Revisiting the DARPA Communicator Data using Conversation Analysis
This addresses the issue of improving conversational AI for users by pinpointing specific failures, though it is incremental as it applies an existing qualitative method to known data.
The paper tackled the problem of identifying failures in human-computer conversation systems by analyzing swear words as indicators of user frustration, using conversation analysis on DARPA Communicator data, and found that a key failure was the systems' inability to handle mixed initiative at the discourse level.
The state of the art in human computer conversation leaves something to be desired and, indeed, talking to a computer can be down-right annoying. This paper describes an approach to identifying ``opportunities for improvement'' in these systems by looking for abuse in the form of swear words.

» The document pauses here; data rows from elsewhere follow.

Estimated by a model fitted to DFT

P4/mmm NbRu(110) on P213 CoSi(100)
functional: estimated r2SCAN+rVV10
ideal work of separation: 4.52 J m⁻²

Cr₂AlC(10-10) on MgI₂(0001)
functional: estimated r2SCAN+rVV10
remark: this method failed a lab check: work of separation
ideal work of separation: 0.23 J m⁻²

AuSn₄(010) on NiGe(001)
functional: estimated r2SCAN+rVV10
ideal work of separation: 1.48 J m⁻²

NiAl(110) on TaN(10-10) [P-6m2]
functional: estimated r2SCAN+rVV10
ideal work of separation: 1.98 J m⁻²

AuZn(111) on Pd₃S(001)
functional: estimated r2SCAN+rVV10
ideal work of separation: 2.85 J m⁻²

Ba₃SnO(100) on YNi₂(100)
functional: estimated r2SCAN+rVV10
ideal work of separation: 1.88 J m⁻²

R-3m Ba3Nb2O8(01-12) on Pnma LaLuO3(001)
functional: estimated r2SCAN+rVV10
ideal work of separation: 1.4 J m⁻²

Hf(10-10) on cubic CdS(110)
functional: estimated r2SCAN+rVV10
remark: this method failed a lab check: work of separation
ideal work of separation: 2.44 J m⁻²

Tc(10-11) on TmTl(110)
functional: estimated r2SCAN+rVV10
ideal work of separation: 3.34 J m⁻²

Mo₂B(001) on TiTc(100)
functional: estimated r2SCAN+rVV10
ideal work of separation: 5.53 J m⁻²

I4/mcm Mo5Ge3(101) on Pnna SnWO4(010)
functional: estimated r2SCAN+rVV10
remark: this method failed a lab check: work of separation
ideal work of separation: 1.63 J m⁻²

YZn(110) on hexagonal MoTe₂(0001)
functional: estimated r2SCAN+rVV10
remark: this method failed a lab check: work of separation
ideal work of separation: 1.04 J m⁻²

P63/mmc Ru2B3(10-11) on Pa-3 PdAs2(100)
functional: estimated r2SCAN+rVV10
ideal work of separation: 2.43 J m⁻²

PtGe(001) on NbB(111)
functional: estimated r2SCAN+rVV10
ideal work of separation: 3.09 J m⁻²

P63/mmc Ru(0001) on P42/mnm RuO2(110)
functional: estimated r2SCAN+rVV10
ideal work of separation: 2.6 J m⁻²

hexagonal YSi₂(11-20) on Mo₃Ga(110)
functional: estimated r2SCAN+rVV10
ideal work of separation: 4.07 J m⁻²

FeSn(0001) on Ta(110)
functional: estimated r2SCAN+rVV10
ideal work of separation: 4.47 J m⁻²

I-42m Cu2HgSiTe4(001) on I-43m Li3NbO4(100)
functional: estimated r2SCAN+rVV10
ideal work of separation: 0.49 J m⁻²

NbPd₃(112) on MgB₇(011)
functional: estimated r2SCAN+rVV10
remark: this method failed a lab check: work of separation
ideal work of separation: 3.58 J m⁻²

Co(0001)–IrSi(011) interface
functional: estimated r2SCAN+rVV10
remark: this method has passed no lab check, and failed one on pairs that react
ideal work of separation: 3.52 J m⁻²

Sr(10-11) on MgTe(10-10)
functional: estimated r2SCAN+rVV10
remark: this method failed a lab check: work of separation
ideal work of separation: 0.79 J m⁻²

Sb₂Te(0001) on Ca₂PI(0001)
functional: estimated r2SCAN+rVV10
remark: this method failed a lab check: work of separation
ideal work of separation: 0.18 J m⁻²

HoS(100) on WSi₂(001)
functional: estimated r2SCAN+rVV10
ideal work of separation: 1.84 J m⁻²

tetragonal PbTiO₃(210) on CaIn₂P₂(10-10)
functional: estimated r2SCAN+rVV10
ideal work of separation: 0.71 J m⁻²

These calculated values have been blurred a little, so none is exact

Crystal, Space group, Case, Functional, Remark, Result
monoclinic HfO2, P2_1/c, Ta_{Hf}-Al_{Hf} pair, approximate HSE06, -, "Eb (Al_{Hf}′ + Ta_{Hf}× → (Al_{Hf}-Ta_{Hf})′, energy cost of separating the pair) 0.18 eV"
4H-SiC, -, C_{i}-Ti_{Si} pair, approximate HSE06, -, transition level ε(−/2−) measured down from the CBM 0.85 eV
α-Al2O3, R-3c, C on Al's site next to a vacancy of Al, approximate HSE06, v_Al can rearrange into a lower defect, "Eb (C_{Al}• + V_{Al}× → (C_{Al}-V_{Al})•, energy cost of separating the pair) 1.45 eV"
monoclinic ZrO2, P21/c, Al on Zr's site next to Al on Zr's site, approximate HSE06, the host may rearrange around Al_Zr–Al_Zr(+1); a lower state of Al_Zr–Al_Zr(+1) may be missing; the host may rearrange around Al_Zr(+1), "Eb (Al_{Zr}× + Al_{Zr}• → (Al_{Zr}-Al_{Zr})•, energy cost of separating the pair) 2.31 eV"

The premise is that humans swear at computers as a sanction and, as such, swear words represent a point of failure where the system did not behave as it should. Having identified where things went wrong, we can work backward through the transcripts and, using conversation analysis (CA) work out how things went wrong. Conversation analysis is a qualitative methodology and can appear quite alien - indeed unscientific - to those of us from a quantitative background. The paper starts with a description of Conversation analysis in its modern form, and then goes on to apply the methodology to transcripts of frustrated and annoyed users in the DARPA Communicator project. The conclusion is that there is at least one species of failure caused by the inability of the Communicator systems to handle mixed initiative at the discourse structure level. Along the way, I hope to demonstrate that there is an alternative future for computational linguistics that does not rely on larger and larger text corpora.